Review By: Jared Black
|Publisher:||Global Star Software|
|# Of Players:||1-2|
|Accessories:||In-game Dolby Digital, HDTV 480p, Wheel|
I'm a firm believer that the retail price of a game should play a role in its overall review score. While a low MSRP can't of course save a terrible game (if it stinks there's no reason to pay for it at any price), it can at least make a mediocre title worth considering. Such is the case with Hummer Badlands.
While today's game consoles are littered with racing titles, Hummer Badlands is somewhat unique because (as the name implies) it focuses only on the Hummer brand. A total of 19 different Hummer models are included here, and surprisingly most models actually handle quite differently. Each can be customized with up to three of the available options (which include things like engine, body parts, transmission, exhaust, etc.), and while the choice of customization options is limited compared to most racing titles, it's still nice to see it in a budget title. Since races take place both on and off-road (including some very slippery ice), it's important to choose the correct model and proper adjustments. As for how they handle, steering (controlled with the left analog stick) feels a little loose for a vehicle of this size, almost making them feel like the small cars in Ridge Racer. Still, you'll quickly adjust to it and it doesn't negatively impact gameplay. What does negatively impact gameplay is the fact that several inches of water are enough to send one of these gas-guzzling beasts to a grinding halt, leading to some boring creek crossings when you should be barreling through them instead.

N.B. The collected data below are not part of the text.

Relaxed structures: CoPt3Ni2Al6

In CoPt3Ni2Al6, one Al atom in 12 (next to 2 Co, 2 Ni and 4 Pt) was replaced by Ga, Ge or Cd. All runs used one cell of 24 atoms, in which the atoms and the lattice relaxed.

CoPt3Ni2Al6 (C2/m), spin-polarized, not the ground state, relaxed in r2SCAN:
{"group": "C2/m", "cell": {"a": 7.278, "b": 12.636, "c": 4.216, "beta": 125.38}, "sites": [["Al", "4i", 0.2481, 0.5, 0.2481], ["Al", "8j", 0.2492, 0.3333, 0.7492], ["Co", "2a", 0, 0, 0], ["Ni", "4g", 0, 0.3293, 0], ["Pt", "2d", 0, 0.5, 0.5], ["Pt", "4h", 0, 0.1658, 0.5]]}

CoPt3Ni2Al6 (C2/m), spin-polarized, not the ground state, relaxed in PBEsol:
{"group": "C2/m", "cell": {"a": 7.219, "b": 12.662, "c": 4.22, "beta": 125.77}, "sites": [["Al", "4i", 0.2496, 0, 0.7496], ["Al", "8j", 0.2499, 0.1662, 0.2499], ["Co", "2a", 0, 0, 0], ["Ni", "4g", 0, 0.3314, 0], ["Pt", "2d", 0, 0.5, 0.5], ["Pt", "4h", 0, 0.166, 0.5]]}

Ga substituting for Al (next to 2 Co, 2 Ni and 4 Pt) in CoPt3Ni2Al6 (C2/m), 1 in 12, spin-polarized, not the ground state, relaxed in r2SCAN:
24
Lattice="4.2166 5.9368 0 4.2179 -5.9377 0 -2.1083 -2.9684 -6.3237" pbc="T T T"
Ni 4.217 -5.932 -4.163
Al 2.114 -4.457 -4.208
Pt 0 -2.957 -4.21
Pt 4.218 -2.968 -4.228
Al 2.11 -1.48 -4.216
Al 6.325 -1.479 -4.217
Ni 4.218 0 -4.168
Al 2.104 1.479 -4.21
Ni 2.11 -2.969 -2.156
Ni 6.325 -2.964 -2.161
Al 4.217 -4.447 -2.107
Al -0.004 -1.49 -2.114
Al 4.222 -1.489 -2.116
Pt 2.109 0.011 -2.113
Pt 6.326 0 -2.096
Al 4.219 1.488 -2.108
Pt 4.234 -2.98 0
Ga 2.109 -1.5 0
Al 6.326 -1.493 0
Co 0.009 -0.008 0
Co 4.209 -0.008 0
Al 2.109 1.504 0
Al 6.325 1.486 0
Pt 4.2 2.957 0

Ga substituting for Al (next to 2 Co, 2 Ni and 4 Pt) in CoPt3Ni2Al6 (C2/m), 1 in 12, spin-polarized, not the ground state, relaxed in PBEsol:
24
Lattice="4.2248 5.8538 0 4.2252 -5.8541 0 -2.1124 -2.9269 -6.3388" pbc="T T T"
Ni 4.225 -5.847 -4.2
Al 2.117 -4.388 -4.225
Pt 0 -2.918 -4.215
Pt 4.226 -2.924 -4.235
Al 2.113 -1.467 -4.233
Al 6.337 -1.463 -4.233
Ni 4.225 0 -4.207
Al 2.108 1.464 -4.227
Al 4.225 -4.39 -2.106
Ni 2.113 -2.927 -2.132
Ni 6.337 -2.921 -2.139
Al -0.004 -1.462 -2.112
Al 4.23 -1.461 -2.114
Pt 2.112 0.009 -2.123
Pt 6.338 0.003 -2.104
Al 4.225 1.46 -2.106
Pt 4.243 -2.936 0
Ga 2.112 -1.465 0
Al 6.338 -1.457 0
Co 0.01 -0.009 0
Co 4.215 -0.01 0
Al 2.113 1.465 0
Al 6.337 1.454 0
Pt 4.207 2.916 0

Ge substituting for Al (next to 2 Co, 2 Ni and 4 Pt) in CoPt3Ni2Al6 (C2/m), 1 in 12, spin-polarized, not the ground state, relaxed in r2SCAN:
24
Lattice="4.2383 5.899 0 4.2396 -5.9 0 -2.1191 -2.9495 -6.3489" pbc="T T T"
Pt 4.241 -2.952 -4.254
Ni 4.234 -5.899 -4.187
Al 2.142 -4.421 -4.196
Pt 0 -2.941 -4.247
Al 2.123 -1.474 -4.225
Al 6.356 -1.47 -4.236
Ni 4.244 0.029 -4.249
Al 2.097 1.463 -4.204
Ni 6.353 -2.949 -2.162
Al 4.261 -1.471 -2.153
Al 4.237 -4.419 -2.113
Ni 2.125 -2.92 -2.1
Al -0.022 -1.486 -2.145
Pt 2.119 0.008 -2.102
Pt 6.36 -0.003 -2.095
Al 4.242 1.475 -2.124
Pt 4.249 -2.955 0
Ge 2.12 -1.489 0
Al 6.359 -1.488 0
Co 0.031 -0.03 0
Co 4.209 -0.025 0
Al 6.358 1.449 0
Al 2.119 1.525 0
Pt 4.228 2.936 0

Ge substituting for Al (next to 2 Co, 2 Ni and 4 Pt) in CoPt3Ni2Al6 (C2/m), 1 in 12, spin-polarized, not the ground state, relaxed in PBEsol:
24
Lattice="4.2376 5.8291 0 4.2399 -5.8307 0 -2.1188 -2.9145 -6.3637" pbc="T T T"
Pt 4.242 -2.916 -4.261
Al 6.355 -1.456 -4.251
Ni 4.237 0.026 -4.306
Ni 4.238 -5.825 -4.226
Al 2.138 -4.365 -4.212
Pt -0.001 -2.902 -4.239
Al 2.123 -1.465 -4.24
Al 2.101 1.455 -4.226
Al 4.256 -1.45 -2.152
Al 4.237 -4.371 -2.113
Ni 2.118 -2.889 -2.058
Ni 6.357 -2.91 -2.137
Al -0.018 -1.459 -2.138
Pt 2.118 0.012 -2.125
Pt 6.361 -0.001 -2.102
Al 4.242 1.449 -2.123
Pt 4.253 -2.923 0
Al 6.36 -1.456 0
Ge 2.12 -1.446 0
Co 0.055 -0.038 0
Co 4.186 -0.038 0
Al 6.359 1.418 0
Al 2.119 1.486 0
Pt 4.226 2.897 0

Cd substituting for Al (next to 2 Co, 2 Ni and 4 Pt) in CoPt3Ni2Al6 (C2/m), 1 in 12, spin-polarized, not the ground state, relaxed in r2SCAN:
24
Lattice="4.2303 6.0021 0 4.2331 -6.0041 0 -2.1151 -3.0011 -6.3528" pbc="T T T"
Al 2.106 -4.523 -4.255
Al 2.125 1.518 -4.269
Ni 4.227 -5.977 -4.177
Pt 4.233 -2.996 -4.244
Al 2.126 -1.492 -4.234
Al 6.339 -1.487 -4.225
Pt -0.005 -2.923 -4.137
Ni 4.246 -0.071 -4.08
Ni 2.131 -3.072 -2.272
Ni 6.342 -2.976 -2.176
Pt 2.11 0.078 -2.216
Al 4.224 -4.488 -2.128
Al 0.01 -1.483 -2.083
Al 4.222 -1.522 -2.097
Pt 6.349 0.005 -2.109
Al 4.241 1.509 -2.119
Pt 4.362 -3.068 0
Cd 2.112 -1.55 0
Al 6.351 -1.49 0
Co 4.288 0.03 0
Co 8.403 0.036 0
Al 2.111 1.438 0
Al 6.349 1.539 0
Pt 4.1 2.925 0

Cd substituting for Al (next to 2 Co, 2 Ni and 4 Pt) in CoPt3Ni2Al6 (C2/m), 1 in 12, spin-polarized, not the ground state, relaxed in PBEsol:
24
Lattice="4.2512 5.876 0 4.2559 -5.8793 0 -2.1256 -2.938 -6.38" pbc="T T T"
Al 2.12 -4.415 -4.295
Al 2.139 -1.47 -4.28
Al 6.378 -1.467 -4.253
Al 2.138 1.491 -4.303
Ni 4.245 -5.859 -4.207
Pt 4.26 -2.929 -4.248
Pt -0.001 -2.879 -4.135
Ni 4.286 -0.055 -4.093
Ni 2.16 -2.993 -2.287
Ni 6.37 -2.921 -2.173
Pt 2.124 0.058 -2.245
Al 4.252 -4.405 -2.127
Al 4.245 -1.477 -2.085
Al 0.012 -1.447 -2.077
Pt 6.386 0.009 -2.132
Al 4.264 1.468 -2.1
Pt 4.383 -3 0
Cd 2.118 -1.511 0
Al 6.373 -1.437 0
Co 4.332 0.033 0
Co 8.416 0.032 0
Al 2.116 1.374 0
Al 6.374 1.501 0
Pt 4.098 2.877 0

Championship is the primary mode of the game, which takes you through five circuits with five courses each. Don't be fooled into thinking that means there are 25 courses (this is a budget title after all); actually all five races in each circuit are found in the same area and overlap. For example, the five different races in the "Arizona" circuit all occur right around the Hoover Dam. So when you run that circuit, in each race you'll go over the Dam and through many of the same areas repeatedly. Thus, the actual variety in courses is a little disappointing.

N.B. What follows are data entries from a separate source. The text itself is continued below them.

Relaxed structures: Pnma Sr3SiO(100) on F-43m ZnTe(110)

1 cell of Sr3SiO(100) on 3 of ZnTe(110), with [001] along [1-1-2]; the film is strained by +4.8% and +4.7% in the plane and −2.3% along its normal. The learned potential PET-MAD placed the film on the substrate, for up to three pairs of terminations. DFT then relaxed up to 6 Å on each side of the interface, with the rest of the substrate held and the rest of the film rigid, and the same atoms of each slab alone.

The interface (14 O, 14 Si, 42 Sr, 27 Te and 27 Zn atoms), relaxed in r2SCAN+rVV10:
124
Lattice="4.303 6.0853 0 -8.606 6.0853 0 0 0 56" pbc="T T F"
Te -2.155 4.4 6.783
Te 2.148 4.4 6.783
Te -2.155 10.485 6.783
Zn -4.308 5.62 7.511
Zn -0.005 5.62 7.511
Zn -4.308 11.705 7.511
Zn -2.153 3.059 9.044
Zn 2.15 3.059 9.044
Zn -2.153 9.144 9.044
Te -0.003 1.528 9.148
Te -4.306 7.613 9.148
Te -0.003 7.614 9.148
Te -2.151 4.547 11.252
Te 2.152 4.547 11.252
Zn -4.302 6.075 11.295
Zn 0.001 6.075 11.295
Te -2.151 10.633 11.252
Zn -4.302 12.16 11.295
Te 0 1.521 13.418
Zn -2.151 3.043 13.418
Zn 2.151 3.043 13.418
Te -4.303 7.607 13.418
Te 0 7.607 13.418
Zn -2.151 9.128 13.418
Zn 0 0 15.57
Te -6.454 4.564 15.57
Te -2.151 4.564 15.57
Te 2.151 4.564 15.57
Zn -4.303 6.085 15.57
Zn 0 6.085 15.57
Te 0 1.521 17.721
Zn -2.151 3.043 17.721
Zn 2.151 3.043 17.721
Te -4.303 7.607 17.721
Te 0 7.607 17.721
Zn -2.151 9.128 17.721
Te 2.174 4.587 19.845
Zn -0.034 6.029 19.815
Zn -8.57 6.086 19.844
Te -6.451 4.572 19.869
Te -2.192 4.553 19.861
Zn -4.33 6.153 19.96
Zn -2.22 2.869 21.864
Te -0.069 7.512 21.928
Zn -2.184 9.036 21.92
Te 0.112 1.562 21.988
Zn -6.306 9.17 21.972
Te -4.312 7.508 22.254
Zn -4.174 11.843 23.753
Te 2.039 4.848 24.072
Te -2.302 4.046 24.209
Te -2.207 10.233 24.355
Sr -0.537 6.736 25.053
Zn -4.307 5.07 25.624
Zn -0.541 3.067 25.749
Sr -5.15 8.524 25.701
Sr 2.584 5.76 27.279
O 0.194 7.275 27.263
O -4.216 10.112 27.443
Si 0.493 2.537 27.646
Si -3.873 6.106 27.617
Sr -2.06 8.712 27.594
Sr -2.882 2.978 28.442
Sr -7.025 5.794 28.615
Sr -0.584 5.733 29.025
Sr -5.239 8.963 29.272
O -1.976 4.06 30.645
Si 2.289 5.622 30.744
O -6.341 7.091 30.718
Si -2.023 8.611 30.729
Sr -0.105 2.22 30.781
Sr -3.913 5.85 30.77
Sr -3.457 2.563 32.216
Sr -7.229 5.234 32.216
Sr -0.779 5.235 32.57
Sr -5.609 8.647 32.572
Si -4.148 5.576 34.041
Sr 2.562 5.943 34.103
O 0.156 7.106 34.13
O -4.151 10.149 34.129
Si 0.155 2.551 34.214
Sr -2.252 8.267 34.157
Sr -3.214 2.889 35.684
Sr -6.992 5.56 35.687
Sr -0.533 5.561 36.042
Sr -5.368 8.977 36.045
Si -1.998 8.637 37.511
Sr -0.101 2.181 37.577
O -1.998 4.062 37.6
Sr -3.893 5.945 37.624
O -6.297 7.104 37.601
Si 2.305 5.576 37.686
Sr -3.457 2.563 39.158
Sr -7.229 5.234 39.159
Sr -0.779 5.235 39.512
Sr -5.609 8.647 39.515
Si -4.148 5.576 40.984
Sr 2.562 5.943 41.045
O 0.156 7.106 41.072
Sr -2.252 8.267 41.099
O -4.151 10.149 41.071
Si 0.155 2.551 41.156
Sr -3.214 2.889 42.626
Sr -6.992 5.56 42.629
Sr -0.533 5.561 42.984
Sr -5.368 8.977 42.987
Si -2.033 8.576 44.403
Sr -0.051 2.251 44.515
O -1.995 4.078 44.523
Si 2.295 5.562 44.536
Sr -3.889 5.946 44.508
O -6.276 7.109 44.521
Sr -3.47 2.475 45.916
Sr -7.3 5.184 45.918
Sr -0.961 5.173 46.703
Sr -5.591 8.445 46.702
Sr 2.42 5.745 47.718
Si -4.28 5.391 47.782
Si -0.049 2.254 47.879
O 0.204 7.276 47.9
Sr -2.191 8.351 47.909
O -3.994 10.242 47.901
Sr -2.941 2.838 49.261
Sr -7.136 5.801 49.261

The strained slab of Pnma Sr3SiO(100) alone (14 O, 14 Si and 42 Sr atoms), relaxed in r2SCAN+rVV10:
70
Lattice="4.303 6.0853 0 -8.606 6.0853 0 0 0 38.4" pbc="T T F"
Sr -1.084 5.275 7.521
Sr -5.471 8.371 7.521
Sr 2.43 5.763 8.935
Si -3.949 5.872 8.94
O 0.081 6.924 8.891
O -4.299 10.016 8.892
Si 0.315 2.775 9.001
Sr -2.095 8.505 9.047
Sr -3.019 2.9 10.098
Sr -7.059 5.763 10.104
Sr -0.591 5.686 10.871
Sr -5.246 8.977 10.873
Sr -0.093 2.204 12.279
O -2.011 4.028 12.267
Sr -3.975 5.833 12.282
O -6.335 7.085 12.267
Si -2.009 8.616 12.255
Si 2.332 5.628 12.353
Sr -3.47 2.548 13.815
Sr -7.242 5.218 13.816
Sr -0.793 5.219 14.17
Sr -5.622 8.631 14.172
Si -4.161 5.561 15.641
Sr 2.549 5.927 15.703
O 0.143 7.09 15.729
O -4.164 10.133 15.728
Si 0.142 2.536 15.813
Sr -2.265 8.251 15.757
Sr -3.227 2.873 17.284
Sr -7.005 5.545 17.287
Sr -0.547 5.546 17.642
Sr -5.381 8.961 17.645
Si -2.011 8.621 19.11
Sr -0.114 2.165 19.177
O -2.011 4.047 19.2
Sr -3.906 5.929 19.223
O -6.311 7.088 19.201
Si 2.292 5.561 19.285
Sr -3.47 2.548 20.758
Sr -7.242 5.218 20.758
Sr -0.793 5.219 21.112
Sr -5.622 8.631 21.114
Si -4.161 5.561 22.583
Sr 2.549 5.927 22.645
O 0.143 7.09 22.672
Sr -2.265 8.251 22.699
O -4.164 10.133 22.671
Si 0.142 2.536 22.756
Sr -3.227 2.873 24.226
Sr -7.005 5.545 24.229
Sr -0.547 5.546 24.584
Sr -5.381 8.961 24.587
Si -2.046 8.561 26.003
Sr -0.064 2.235 26.115
O -2.008 4.063 26.123
Si 2.282 5.547 26.136
Sr -3.902 5.93 26.108
O -6.289 7.093 26.121
Sr 0.82 8.545 27.516
Sr -3.01 11.253 27.518
Sr -0.975 5.157 28.302
Sr -5.604 8.429 28.302
Sr 2.407 5.73 29.318
Si -4.293 5.375 29.382
Si -0.063 2.239 29.478
O 0.191 7.26 29.5
Sr -2.204 8.335 29.509
O -4.007 10.227 29.501
Sr -2.954 2.822 30.86
Sr -7.149 5.785 30.86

Since speed isn't necessarily the strength of a Hummer, developer Eutechnyx also included several other types of gameplay modes. In Granny Gear, you must tackle obstacles such as uneven terrain, river crossings, climbing over logs, and more in a limited amount of time. I actually found this to be the least interesting mode in the game, since it automatically adjusts your gearing as you approach an obstacle. It's here that the game's budget roots begin to show, because regardless of how fast you're going the game will pause to adjust your gears, and then start you back at 0. It's frustrating that I can't simply control this myself, and determine how I best want to tackle each obstacle. As a result of this handholding, Granny Gear really boils down to keeping the truck straight and making sure you don't miss the right path to take. Not very challenging.
In Pike's Peak, you must take one of several different paths to the top of a summit within a limited amount of time. As the difficulty increases so do the length and/or toughness of the paths, forcing you to drive through undergrowth, different terrain types, etc. Pike's Peak requires a bit of skill, since having to face several different types of terrain in one run means you likely can't pick a Hummer that's ideal for handling the entire course. I had the most success when I picked one equipped with snow tires, since the slippery surface near the top of the mountain is the hardest to navigate. Finally, there's Beat the Clock. This is an arcade-style timed run through the Championship mode's courses, where you're awarded extra time for crossing a checkpoint.
For a game that promotes taking shortcuts as a selling point, one of the most frustrating things about it is that the game will penalize you for taking the wrong ones. In both Beat the Clock and Championship mode, you're allowed to take some shortcuts but not others. As I mentioned before each of the five tracks in each circuit follow different paths in the same general area, so in these modes there are routes used in one race that can potentially be big shortcuts in another. However, the game will only allow you to take some of these shortcuts, with no warning as to which are and aren't off-limits until after you've taken them. Although there are signs pointing the general direction to go in, it's never really clear how far you should follow a sign's direction before you can start veering off course. Given the strict time limits in Beat the Clock, the "Wrong Way" message usually comes way too late to make a difference. If you guess and take an invalid shortcut; your race is essentially over because you don't have time to recover.